What is the value of higher education relative to jobs?
First, we need to get the question right. Graduates need jobs, but that’s not all. They also need employment situations that pay decent wages, that enhance their skills, and that allow them to build the kinds of lives they want to lead.
Second, we need to remember that communities have a vested interest in the answer to this question. We need to prepare a generation of students to be the kinds of professionals who work in ways that drive society forward.
Higher education can get this right, but not without a whole-of-community approach. We need to understand how the various components and years of a collegiate experience fit together. Six principles matter:
- Think in developmental terms. The initial years of college should be broad and inquisitive. Early on, students should be given opportunities to ask big questions about human history, the role of work, and the lives they want to lead. Small classes, faculty mentorship, and engaged learning environments are crucial. The linchpins are faculty mentorship and exposure to a wide range of courses.
- Start early and explore often. By their second year in college, students should be involved in the career exploration process. It should start with a wide perspective and provide plentiful opportunities for students to interact with a range of people and hear stories about how they built careers and lives in different ways.
- Take advantage of the entire year. Most colleges only occupy students about 60 percent of the year. We need to reimagine the college experience as 12 months and use the times between semesters for professionally oriented activities like financially supported internships, externships and short seminars focused on professional skills.

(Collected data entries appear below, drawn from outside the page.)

At the scalar-relativistic ωB97M-V level, the cobalt–mercury neutral-atom pair in isolation (lowest state found, referenced to the free atoms) (remark: not checked against measurements) shows a two-body interaction energy at 0.35 Å separation of 7681.0 eV, a two-body interaction energy at 0.4 Å separation of 5223.0 eV, a two-body interaction energy at 0.45 Å separation of 3680.3 eV, a two-body interaction energy at 0.5 Å separation of 2658.1 eV, a two-body interaction energy at 0.6 Å separation of 1419.5 eV and a two-body interaction energy at 0.7 Å separation of 782.0 eV.

According to scalar-relativistic CCSD(T), the lithium–bismuth neutral-atom pair in isolation (lowest state found, referenced to the free atoms) (remark: not checked against measurements) has a two-body interaction energy at 0.125 Å separation of 10160.8 eV, a two-body interaction energy at 0.15 Å separation of 7206.5 eV, a two-body interaction energy at 0.2 Å separation of 4021.3 eV, a two-body interaction energy at 0.25 Å separation of 2503.9 eV, a two-body interaction energy at 0.3 Å separation of 1666.3 eV and a two-body interaction energy at 0.35 Å separation of 1148.6 eV.

According to scalar-relativistic CCSD(T), the oxygen–potassium neutral-atom pair in isolation (lowest state found, referenced to the free atoms) (remark: not checked against measurements) has a two-body interaction energy at 0.8 Å separation of 75.06 eV, a two-body interaction energy at 0.9 Å separation of 43.31 eV, a two-body interaction energy at 1 Å separation of 25.57 eV, a two-body interaction energy at 1.1 Å separation of 15.58 eV, a two-body interaction energy at 1.2 Å separation of 9.751 eV and a two-body interaction energy at 1.3 Å separation of 6.072 eV.

According to scalar-relativistic Hartree-Fock, an isolated pair of neutral Sb and Bi atoms (lowest electronic state found, relative to the separate atoms) (remark: not checked against measurements; lacks spin-orbit coupling, which matters here) has a two-body interaction energy at 1.2 Å separation of 161.0 eV, a two-body interaction energy at 1.3 Å separation of 106.3 eV, a two-body interaction energy at 1.4 Å separation of 71.11 eV, a two-body interaction energy at 1.5 Å separation of 47.95 eV, a two-body interaction energy at 1.6 Å separation of 32.39 eV and a two-body interaction energy at 1.8 Å separation of 14.42 eV.

According to scalar-relativistic r2SCAN, the sulfur–cobalt neutral-atom pair in isolation (lowest state found, referenced to the free atoms) (remark: not checked against measurements; r2SCAN's free Co atom has a configuration that isn't the lowest in CCSD(T)) has a two-body interaction energy at 1.4 Å separation of 4.819 eV, a two-body interaction energy at 1.5 Å separation of 0.921 eV, a two-body interaction energy at 1.6 Å separation of -1.518 eV and a two-body interaction energy at 1.8 Å separation of -3.713 eV.

According to scalar-relativistic LDA, the neon–iridium neutral-atom pair in isolation (lowest state found, referenced to the free atoms) (remark: not checked against measurements; lacks spin-orbit coupling, which matters here) has a two-body interaction energy at 0.9 Å separation of 130.0 eV, a two-body interaction energy at 1 Å separation of 80.86 eV, a two-body interaction energy at 1.1 Å separation of 49.95 eV, a two-body interaction energy at 1.2 Å separation of 30.55 eV, a two-body interaction energy at 1.3 Å separation of 18.56 eV and a two-body interaction energy at 1.4 Å separation of 11.30 eV.

At the scalar-relativistic ωB97M-V level, an isolated pair of neutral P and Ag atoms (lowest electronic state found, relative to the separate atoms) (remark: not checked against measurements) shows a two-body interaction energy at 0.25 Å separation of 7619.4 eV, a two-body interaction energy at 0.3 Å separation of 5054.7 eV, a two-body interaction energy at 0.35 Å separation of 3517.0 eV, a two-body interaction energy at 0.4 Å separation of 2468.0 eV, a two-body interaction energy at 0.45 Å separation of 1767.1 eV and a two-body interaction energy at 0.5 Å separation of 1298.6 eV.

According to scalar-relativistic PBE0, the magnesium–hafnium neutral-atom pair in isolation (lowest state found, referenced to the free atoms) (remark: not checked against measurements; lacks spin-orbit coupling, which matters here) has a two-body interaction energy at 2.6 Å separation of -0.017 eV and a two-body interaction energy at 2.8 Å separation of -0.267 eV.

At the scalar-relativistic ωB97M-V level, an isolated pair of neutral As and Ru atoms (lowest electronic state found, relative to the separate atoms) (remark: not checked against measurements) shows a two-body interaction energy at 0.3 Å separation of 9078.4 eV, a two-body interaction energy at 0.35 Å separation of 6057.9 eV, a two-body interaction energy at 0.4 Å separation of 4219.7 eV, a two-body interaction energy at 0.45 Å separation of 3058.6 eV, a two-body interaction energy at 0.5 Å separation of 2195.6 eV and a two-body interaction energy at 0.6 Å separation of 1160.9 eV.

At the scalar-relativistic LDA level, the hydrogen–scandium neutral-atom pair in isolation (lowest state found, referenced to the free atoms) (remark: not checked against measurements) shows a two-body interaction energy at 0.25 Å separation of 361.7 eV, a two-body interaction energy at 0.3 Å separation of 251.6 eV, a two-body interaction energy at 0.35 Å separation of 178.5 eV, a two-body interaction energy at 0.4 Å separation of 128.5 eV, a two-body interaction energy at 0.45 Å separation of 93.66 eV and a two-body interaction energy at 0.5 Å separation of 69.16 eV.

According to scalar-relativistic PBE0, an isolated pair of neutral F and Ir atoms (lowest electronic state found, relative to the separate atoms) (remark: not checked against measurements) has a two-body interaction energy at 0.5 Å separation of 1021.7 eV, a two-body interaction energy at 0.6 Å separation of 550.2 eV and a two-body interaction energy at 0.7 Å separation of 305.0 eV.

At the scalar-relativistic LDA level, an isolated pair of neutral Nb and Hf atoms (lowest electronic state found, relative to the separate atoms) (remark: not checked against measurements) shows a two-body interaction energy at 0.8 Å separation of 581.0 eV, a two-body interaction energy at 0.9 Å separation of 346.4 eV and a two-body interaction energy at 1 Å separation of 207.7 eV.

According to scalar-relativistic MP2, the krypton–lanthanum neutral-atom pair in isolation (lowest state found, referenced to the free atoms) (remark: not checked against measurements) has a two-body interaction energy at 1.6 Å separation of 32.24 eV, a two-body interaction energy at 1.8 Å separation of 16.39 eV, a two-body interaction energy at 2 Å separation of 8.432 eV, a two-body interaction energy at 2.4 Å separation of 2.238 eV, a two-body interaction energy at 2.6 Å separation of 1.107 eV and a two-body interaction energy at 2.8 Å separation of 0.568 eV.

According to scalar-relativistic PBE0, the phosphorus–yttrium neutral-atom pair in isolation (lowest state found, referenced to the free atoms) (remark: not checked against measurements) has a two-body interaction energy at 0.2 Å separation of 10785.1 eV, a two-body interaction energy at 0.25 Å separation of 6614.9 eV, a two-body interaction energy at 0.3 Å separation of 4310.7 eV, a two-body interaction energy at 0.35 Å separation of 2971.2 eV, a two-body interaction energy at 0.4 Å separation of 2143.9 eV and a two-body interaction energy at 0.45 Å separation of 1576.3 eV.

According to scalar-relativistic ωB97M-V, the hydrogen–magnesium neutral-atom pair in isolation (lowest state found, referenced to the free atoms) (remark: not checked against measurements) has a two-body interaction energy at 1.2 Å separation of 1.115 eV, a two-body interaction energy at 1.3 Å separation of 0.078 eV and a two-body interaction energy at 1.4 Å separation of -0.582 eV.

At the scalar-relativistic LDA level, the lithium–cobalt neutral-atom pair in isolation (lowest state found, referenced to the free atoms) (remark: not checked against measurements) shows a two-body interaction energy at 1.3 Å separation of 1.654 eV, a two-body interaction energy at 1.4 Å separation of 0.674 eV, a two-body interaction energy at 1.5 Å separation of -0.001 eV, a two-body interaction energy at 1.6 Å separation of -0.571 eV, a two-body interaction energy at 1.8 Å separation of -1.499 eV and a two-body interaction energy at 2 Å separation of -1.948 eV.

- Ask parents and alumni to provide mentorship and expertise. Colleges have alumni who care deeply about their alma mater, and parents who often are very engaged. We need to enlist them in the process, connecting them with students as career mentors and coaches who can offer advice, networks and other forms of support.
- Support graduates as they find their on-ramps. Building a career is a process that often has stumbling blocks. We need to provide career support for students during the first five years post-graduation, at least, as they seek to refine their goals and navigate the on-ramps into the professions.
- Embrace technology. Nothing trumps face-to-face classrooms that are small and interactive, but technology is crucial to a great career exploration program. For example: We can connect students with alumni mentors using online platforms. Seminars can be offered between semesters and post-college, using blended learning tools to offer training in profession-specific skills and nomenclature.
So what is success? Five, 10 and 20 years out, students should self-report career success and life satisfaction. Using new data, from sources like LinkedIn, colleges should be able to measure career paths and success across different kinds of professions or geographies.
Running beneath this is an argument about relationships. Simply put, a great career exploration program should focus on exposing students to a wide range of good mentors and role models who offer advice, networks, experiences and skills development. A college is a community, and education happens as students interact with, learn and benefit from peers, faculty, staff, local community members, parents and alumni. If we get the relationships right, everything else will follow.
I also am making a more subtle argument: Work anchors our lives and our communities. In particular, I am intrigued by Harry Boyte’s discussion on civic professionalism, which says we need to train a generation of students to reimagine professional practice in ways that allow them to pursue personal and civic passions through work, not outside of it. This generation does not want to bifurcate those roles. As a result, they will lead more meaningful lives, and our communities will be healthier.
A great college experience helps students decide the kind of life they want to lead, how work facilitates that life, and gives them the attributes, networks and experiences to get there.